Attackers ‘remorseless’

Describing Friday’s security operation inside the Taj Mahal hotel, the chief of India’s marine commando force said: “The [attackers] were the kind of people with no remorse – anybody and whomsoever came in front of them, they fired.

The Taj hotel was the last building to fall into the hands of Indian security forces [Reuters]

“We could have got those terrorists but for so many hotel guests … The bodies were lying strewn here and there. There was blood all over and in trying to avoid the casualty of those civilians, we had to be that much more careful,” he said.Ratan Tata, the Indian business baron who runs the company that owns the hotel, said the attackers had detailed knowledge of the layout of the buildings.

The strikes by small bands of armed men starting on Wednesday night shocked Mumbai, the nerve-centre of India’s growing economic might and home to the Bollywood film industry.

Pointing the finger

The Indian media, citing unidentified police investigators, reported that three alleged attackers had confessed to being members of Lashkar-e-Taiba, a Pakistan-based group which aims to end Indian rule in Kashmir.

Lashkar-e-Taiba, which means army of God, had earlier denied any role in the attacks.

Earlier, a little known group calling itself the Deccan Mujahidin claimed responsibility for the attack in emails to news organisations.

In a speech on Thursday, Manmohan Singh, the Indian prime minister, blamed “external forces”, a phrase sometimes used to refer to Pakistan-based fighters.

RK Raghavan, a former chief of India’s Central Bureau of Investigation, pointed to claims that the police have seized a mobile phone which the “terrorists” used for communication with unidentified contacts in Pakistan.

“I think there is irrefutable evidence that elements which have been giving sanctuary in Pakistan are responsible,” he said.

“Presumably, initial evidence is that they have been in touch with anti-Indian elements who may or may not have any links to the Pakistani government. These elements are probably acting on their own, but they have been given a lot of freedom to move around in Pakistan.”

Raghav also named Pakistan and Bangladesh as nursing grounds for al-Qaeda-influenced groups.

Pakistani reaction

For its part, Pakistan has condemned the attacks and said it will fully co-operate with an Indian investigation.

Fresh commando raids early on Saturday ended the siege of the Taj Mahal hotel [EPA]
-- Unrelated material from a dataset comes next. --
First-principles data

Zn3In2Te6 (space group C2) (temperature: 900, bands: hse06, carriers: holes, doping: 19) was studied in phonons at Γ and the response to a field (r²SCAN+rVV10), where its static relative permittivity supplied to AMSET equals 11.5 and its effective polar-optical-phonon (POP) energy equals 20 meV. Sr4BiNTe (space group I4mm) was studied in phonons at Γ and the response to a field (r²SCAN+rVV10), where its static relative permittivity supplied to AMSET equals 17.6 and its effective polar-optical-phonon (POP) energy equals 24 meV. Within phonons at Γ and the response to a field (r²SCAN), α-Zn2V2O7 (space group C2/c) is found to have a static relative permittivity supplied to AMSET of 9.4 and an effective polar-optical-phonon (POP) energy of 63 meV. Within phonons at Γ and the response to a field (r²SCAN), ScInS3 (space group I41/amd) (temperature: 600, bands: hse06, carriers: electrons, doping: 19) is found to have a static relative permittivity supplied to AMSET of 13.0 and an effective polar-optical-phonon (POP) energy of 40 meV. Within phonons at Γ and the response to a field (r²SCAN+rVV10), BaCu2Se2 (space group Pnma) is found to have a static relative permittivity supplied to AMSET of 15.9 and an effective polar-optical-phonon (POP) energy of 20 meV. Within phonons at Γ and the response to a field (r²SCAN+rVV10), Mg3CdSe4 (space group P-43m) is found to have a static relative permittivity supplied to AMSET of 7.3 and an effective polar-optical-phonon (POP) energy of 34 meV. Pb2Sb2Te4S (space group P-3m1) was studied in phonons at Γ and the response to a field (r²SCAN+rVV10), where its static relative permittivity supplied to AMSET equals 166.8 and its effective polar-optical-phonon (POP) energy equals 19 meV. KBaSb (space group P-62m) was studied in phonons at Γ and the response to a field (r²SCAN+rVV10), where its static relative permittivity supplied to AMSET equals 19.4 and its effective polar-optical-phonon (POP) energy equals 13 meV. Ta2Pd3Se8 (space group Pbam) was studied in phonons at Γ and the response to a field (r²SCAN+rVV10), where its static relative permittivity supplied to AMSET equals 14.9 and its effective polar-optical-phonon (POP) energy equals 15 meV. Within phonons at Γ and the response to a field (r²SCAN+rVV10), Sn2SiTe6 (space group C2/c) (temperature: 600, bands: hse06, carriers: holes, doping: 19) is found to have a static relative permittivity supplied to AMSET of 14.5 and an effective polar-optical-phonon (POP) energy of 11 meV. chalcopyrite CuAlS2 was studied in phonons at Γ and the response to a field (r²SCAN), where its static relative permittivity supplied to AMSET equals 7.9 and its effective polar-optical-phonon (POP) energy equals 54 meV. ScInTe3 (space group R3m) (temperature: 600, bands: hse06, carriers: electrons, doping: 19) was studied in phonons at Γ and the response to a field (r²SCAN+rVV10), where its static relative permittivity supplied to AMSET equals 14.7 and its effective polar-optical-phonon (POP) energy equals 22 meV. MgZnSi2P4 (space group I-4) was studied in phonons at Γ and the response to a field (r²SCAN), where its static relative permittivity supplied to AMSET equals 10.7 and its effective polar-optical-phonon (POP) energy equals 51 meV. chalcopyrite MgSnAs2 was studied in phonons at Γ and the response to a field (r²SCAN), where its static relative permittivity supplied to AMSET equals 12.1 and its effective polar-optical-phonon (POP) energy equals 31 meV. MgZn4S5 (space group P3m1) was studied in phonons at Γ and the response to a field (r²SCAN+rVV10), where its static relative permittivity supplied to AMSET equals 7.9 and its effective polar-optical-phonon (POP) energy equals 44 meV. Ba2CuScO4 (space group P4/mmm) was studied in phonons at Γ and the response to a field (r²SCAN+U), where its static relative permittivity supplied to AMSET equals 18.2 and its effective polar-optical-phonon (POP) energy equals 47 meV.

However, Islamabad has abandoned its earlier decision to send the head of the Inter-Services Intelligence directorate to India.”A spokesman of the Prime Minister’s House has said that a representative of ISI will visit India instead of the Director General of the ISI to help in investigating the Mumbai terrorism incident,” a government statement, released on Saturday, said.

The Associated Press reported on Friday that US officials and Indian diplomats were working out details for the departure of a team of FBI agents to join the investigation into the attacks.

In a diplomatic exchange that raised the prospect of renewed tension between India and its neighbour, Pranab Mukherjee, the Indian foreign minister, urged Pakistan to dismantle what he called the infrastructure that supported armed groups.

Al Jazeera’s Kamal Hyder, reporting from Islamabad, said: “More and more people here are inclined to think that this is an indigenous, internal Indian phenomenon and that India is scapegoating Pakistan.

“The Indian media have insinuated that elements within Pakistan were involved,” he said.

“However, on the Pakistani side there has been relative quiet and also a sense of responsibility shown by the journalists not to jump to conclusions.”